Friday, May 28, 2010
S.C. Says Jury Experiment in Death Penalty Case Was Proper
By KENNETH OFGANG, Staff Writer
The California Supreme Court yesterday upheld the death sentence imposed after a 1993 trial, rejecting the original trial judge’s conclusion that jurors conducted an improper experiment during deliberations.
Justice Carol Corrigan, writing for the court, said jurors were properly acting on the evidence before them when they conducted their own tests in order to determine the trajectory at which a convicted killer fired at his victim.
The high court upheld Scott Forrest Collins’ convictions and sentence on charges of first degree murder, robbery, and kidnapping for robbery, with special circumstances of kidnapping-murder and robbery-murder. Los Angeles Superior Court Judge Howard Schwab, since retired, condemned Collins to die for the murder of Fred Rose, 41, a construction superintendent.
Rose’s body was found in North Hollywood several hours after he failed to return from lunch to his jobsite in the Antelope Valley. Prosecutors said Collins, a multiple convicted felon who had been released on parole a month earlier, abducted Rose, used his ATM card to withdraw money from a bank, and then shot him in the back of the head and dumped the body.
Collins and several others were arrested when the vehicle in which they were riding—Rose’s 1983 Oldsmobile Cutlass—was involved in a crash in Kern County the day after the murder. Collins denied knowing anything about the car theft or the murder, but eventually told police that he had found the car—with keys, Rose’s wallet, and a card with his bank name and ATM PIN number written down on it inside—and taken it because he needed transportation to Bakersfield.
After the jury returned its verdict in Collins’ 1993 trial, Judge Leon Kaplan—who is now retired—granted the defendant’s motion for a new penalty trial based on juror misconduct. Kaplan said the defendant’s right to be tried solely on the evidence had been violated because jurors had used a protractor and string during deliberations to show the trajectory of the fatal bullet.
The judge also faulted a juror for using his home computer to make a diagram of the crime. The juror involved was a war veteran who said the diagram confirmed his belief that the victim was shot execution-style, which the prosecution argued as one of the reasons why the death penalty should be imposed.
After granting the motion, Kaplan recused himself from any further proceedings, saying he could not continue because of what he characterized as “personal attacks on this court which have been ongoing and relentless” by then-Deputy District Attorney Lea Purwin D’Agostino. The prosecutor had accused him of making erroneous rulings motivated by an anti-death penalty bias.

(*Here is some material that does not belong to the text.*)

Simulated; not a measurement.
{"formula": "Au5In4Sn", "space_group": "I4/m", "property": "Bader charges", "method": {"name": "r²SCAN, with Bader's analysis of the density", "program": "our DFT code", "known_error": "In our tests on over 100 crystals, our DFT code's and VASP's mean charges of an element differed by 0.01 e in the median, and by about 0.3 e at most, in perchlorates, where our DFT code's match a calculation with all the electrons."}, "notes": ["A Bader charge is not an oxidation state: in a salt it's usually smaller, and in an alloy it also counts how the atoms share the space.", "Our own script averages the atoms' charges, and gives any maximum of the density on a bond between two like atoms of a non-metal or metalloid to those atoms.", "Electrons between the atoms, as in an electride, count as an atom's unless the density has a maximum there.", "The values leave out spin–orbit coupling."], "values": {"mean_charges_e": {"Au": -0.78, "In": 0.78, "Sn": 0.78}, "mean_basin_volumes_Å3": {"Au": 26.5, "In": 19.2, "Sn": 20.4}}, "structure": {"cell": {"a": 8.984, "c": 5.685}, "sites": [["Au", "2a", 0, 0, 0], ["Au", "8h", 0.2022, 0.3974, 0], ["In", "8h", 0.0972, 0.6971, 0], ["Sn", "2b", 0, 0, 0.5]], "relaxed_in": "r²SCAN", "starting_structure": "a calculated one from the Alexandria database"}, "ground_state": {"method": "r²SCAN", "program": "our DFT code", "energy_above_hull_meV_per_atom": 63, "magnetic_order": "none"}, "run_times": {"this_property": ["Our DFT code, r²SCAN single point with Bader charges (10 atoms, 384 k-points): 27 s on 4 vCPUs (AMD EPYC)."]}}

The district attorney appealed the order granting a new trial, and the Court of Appeal reversed, sending the case back to the trial court for further proceedings. The case was reassigned to Schwab, who denied the automatic motion to modify the verdict and imposed sentence.
According to a newspaper account of the sentencing, Schwab called the killing “a senseless, vicious murder,” saying Rose “was robbed and killed in a totally cold-blooded manner . . . exactly one month to the day that Mr. Collins was released from prison.’’
Corrigan, writing for the high court, cited a series of cases dating back a century and explained that a jury room experiment is only improper if it involves matters extrinsic to the evidence presented in the courtroom.
“Within the range discussed by Dr. Sherry [the pathologist who conducted the autopsy] and the variety of possible physical positions, jurors conducted a demonstration to evaluate alternatives that could have produced the downward trajectory of Rose’s wound,” the jurist wrote. “The jurors directed Juror C.C. to assume various positions. They specifically examined the prosecution’s theory that Rose was ‘executed’ while on his knees, and also considered whether Rose was shot while standing with his head tilted back. Their evaluation critically considered the evidence presented. It did not invade a new field.”
Corrigan also said there was nothing improper about a juror making a diagram to confirm what his own experiences told him about the evidence.
The justice reasoned:
“...Juror G.B’s computer use was part of his individual contemplation of the evidence after the matter had been submitted to the jury.... The jury’s demonstration in the deliberation room was simply a ‘more critical examination’ of the evidence admitted....In neither situation did jurors receive extrinsic evidence. As a result, there was no basis for the trial court’s conclusion that jurors committed misconduct, and thus no basis for granting of a new penalty phase trial.”
The case was argued in the Supreme Court by Deputy State Public Defender Kent Barkhurst of San Francisco for the defense and Deputy Attorney General Theresa A. Patterson of Los Angeles for the prosecution.
The case is People v. Collins, 10 S.O.S. 2850.